The correction period can’t be too far away as wheat is becoming cheaper on a relative basis which is sure to encourage some degree of buying.

CBOT Wheat down -6.75c to 408.75c, Kansas wheat down -7c to 415c, Corn down -5.75c to 350c, soybeans down -2.5c to 1029.75c, Winnipeg canola up $C2.5 to $C527.7, and Matif canola up €3 to €411. The Dow Jones up 68.35 to 19191.93 , Crude Oil up 1.47c to 50.91c, AUD up to 0.74167c, CAD down to 1.3313c, (AUDCAD 0.9872) and the was EUR down to 1.066c (AUDEUR 0.6956).

Export sales for wheat totalled 483.5k compared to market ideas of 400k. In order to meet USDA figures we only need to see 286k week on week. The Indian import program continues to roll on after they purchased up to 600k of Australian wheat over the past month.

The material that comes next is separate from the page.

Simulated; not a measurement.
{"formula": "Hg(AsF6)Cl", "space_group": "C2", "property": "relaxed structure and formation energy", "method": {"name": "r²SCAN", "program": "dft", "known_error": "On oxides and halides in our tests, it missed measured formation enthalpies by 0.07 eV per atom and volumes by 1% on average. Its competing phases and elements may have used any of our builds. Put on one zero, their energies agreed within 0.13 meV per atom in nine of ten, but about one magnetic run in fifty ended in another state."}, "notes": ["A learned potential took the relaxation's first steps, and DFT finished it. No distortion of lower symmetry was looked for, except any that an order of spins or orbitals brings, so the crystal may be unstable against one.", "The values with spin–orbit coupling rest on a further run, with no atom moved. All the others leave it out.", "The hull is built from a list of measured and predicted phases of these elements, in the same method. Most of those were relaxed by a learned potential and then loosely by DFT, which in a few left the potential's cell as it was.", "A label such as F1 counts that element's sites, in the structure's order.", "The gap of a halide in r²SCAN is typically 25 to 35% too narrow, by our tests."], "values": {"formation_energy_eV_per_atom": -1.937, "energy_above_hull_meV_per_atom": 0, "cohesive_energy_eV_per_atom": 3.04, "band_gap_eV": 2.64, "gap_is_direct": false, "least_direct_gap_eV": 2.78, "density_g_per_cm3": 4.86, "volume_Å3_per_atom": 16.14, "magnetic_order": "none", "formation_energy_with_spin_orbit_eV_per_atom": -1.932, "band_gap_with_spin_orbit_eV": 2.62, "least_direct_gap_with_spin_orbit_eV": 2.73, "dimensions_of_bonding": 3, "is_polar": true, "nearest_neighbours_Å": {"As–F": 1.71, "Hg–Cl": 2.43}, "neighbours": {"Hg": "2 Cl at 2.43 Å and 4 F (2 at 2.48 and 2 at 2.60 Å)", "As": "6 F (2 at 1.71, 2 at 1.75 and 2 at 1.77 Å) [AsF₆ octahedron, angles 86 to 92°]", "Cl": "2 Hg at 2.43 Å (137° apart)", "F1": "1 As at 1.77 Å and 1 Hg at 2.48 Å (As–F–Hg 108°)", "F2": "1 As at 1.71 Å", "F3": "1 As at 1.75 Å and 1 Hg at 2.60 Å (As–F–Hg 136°)"}, "lowest_mixture_of_other_formulas": [{"formula": "Hg(AsF6)F", "space_group": "P2_1/c", "share_of_atoms": 0.5, "formation_energy_eV_per_atom": -2.077, "structure_is_from": "the Materials Project"}, {"formula": "AsF5", "space_group": "P6_3/mmc", "share_of_atoms": 0.333, "formation_energy_eV_per_atom": -2.216, "structure_is_from": "the Materials Project"}, {"formula": "HgCl2", "space_group": "Pnma", "share_of_atoms": 0.167, "formation_energy_eV_per_atom": -0.796, "structure_is_from": "the Materials Project"}], "energy_above_that_mixture_meV_per_atom": -27}, "structure": {"cell": {"a": 7.984, "b": 8.277, "c": 4.524, "beta": 103.69}, "sites": [["Hg", "2a", 0, 0, 0], ["As", "2a", 0, 0.5805, 0], ["Cl", "2b", 0, 0.1085, 0.5], ["F", "4c", 0.0956, 0.7374, 0.249], ["F", "4c", 0.101, 0.4371, 0.2533], ["F", "4c", 0.1777, 0.5866, 0.8372]], "relaxed_in": "r²SCAN", "before_relaxation": {"source": "a calculated one from the Alexandria database", "space_group": "P1", "cell": {"a": 4.594, "b": 5.593, "c": 6.131, "alpha": 91.76, "beta": 96.74, "gamma": 100.6}, "sites": [["Hg", "1a", 0, 0, 0], ["As", "1a", 0.0185, 0.423, 0.5815], ["Cl", "1a", 0.4997, 0.8983, 0.1147], ["F", "1a", 0.1794, 0.2434, 0.4032], ["F", "1a", 0.2595, 0.3452, 0.8145], ["F", "1a", 0.282, 0.6844, 0.5528], ["F", "1a", 0.7626, 0.1546, 0.6346], ["F", "1a", 0.7762, 0.4887, 0.3592], ["F", "1a", 0.8546, 0.5901, 0.7721]]}}, "notes_on_the_results": {"notes": ["The crystal's relaxation began in space group P1 with 9 atoms in the primitive cell, and ended within 0.03 Å of the higher symmetry of space group C2.", "Through its 2 Cl and 4 F, Hg shares an edge with 1 As, and corners with 2 Hg (Hg–Cl–Hg 137°) and 2 As. Through its 6 F, As shares an edge with 1 Hg, and corners with 2 Hg.", "The formation energy is relative to solid Hg, black As (not its usual form), Cl₂ molecules and F₂ molecules.", "No other structure of this formula was found to lie lower.", "No moments survive from a start with parallel spins.", "The band gap is indirect, from the zone-boundary point k = (0.5, 0.5, −0.5) to Γ. The least direct gap lies at Γ. Here k is in the reciprocal axes of the conventional cell."]}, "run_times": {"relaxation_and_ground_state": ["The learned potential PET-MAD, first guess at the structure, which DFT may not use (9 atoms): 16 s on 4 vCPUs (AMD EPYC).", "r²SCAN single point, 2 runs (9 atoms): 6 s (45 k-points) and 19 s (72 k-points, spin-polarised) on 4 vCPUs (Intel Xeon).", "r²SCAN relaxation, 3 runs (9 atoms): from 7 s (72 k-points, 2 steps) to 10 s (288 k-points, 2 steps) on 16 vCPUs, summing to 27 s.", "r²SCAN single point with band energies (9 atoms, 72 k-points, bands at 184 k-points): 9 s on 16 vCPUs (Intel Xeon).", "r²SCAN single point with band energies (9 atoms, 72 k-points, bands at 23 k-points): 14 s on 4 vCPUs (Intel Xeon).", "r²SCAN+SOC single point with band energies (9 atoms, 45 k-points, bands at 13 k-points): 4 s on 16 vCPUs (AMD EPYC).", "Together these used 14 vCPU-minutes."]}}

Not a great deal of fresh news in the world of corn with the only potential for significant change centred around the ever diminishing chance of weather issues. Corn sales came in at 761.6k vs market expectations of 1mil.

The bean market has fallen once again, yet still a long way of contract lows. This slide isn’t helped by the fresh news that Brazil are increasing their soybean sales to China. Canola has found recent strength after a clear rebalancing of the crude oil market with OPEC announcing their first cut

It has been said that there will be a cut of 1.2 million barrels per day. The Australian Oilseed Federation has pegged Aussie canola production at 3.5mmt which is an increase of 3.4% from their June estimate, yet is still a relatively low figure. Currently the USDA has Aussie canola production at 3.7mmt which suggests we can expect AOF numbers to climb in the coming weeks.

Domestically the harvest period is in full swing causing lower prices on the back of harvest pressure. Prices are expected to fall over the coming weeks as VIC harvest fires up. So far quality and quantity have been hand in hand as we are seeing some very promising results in the already harvested crops.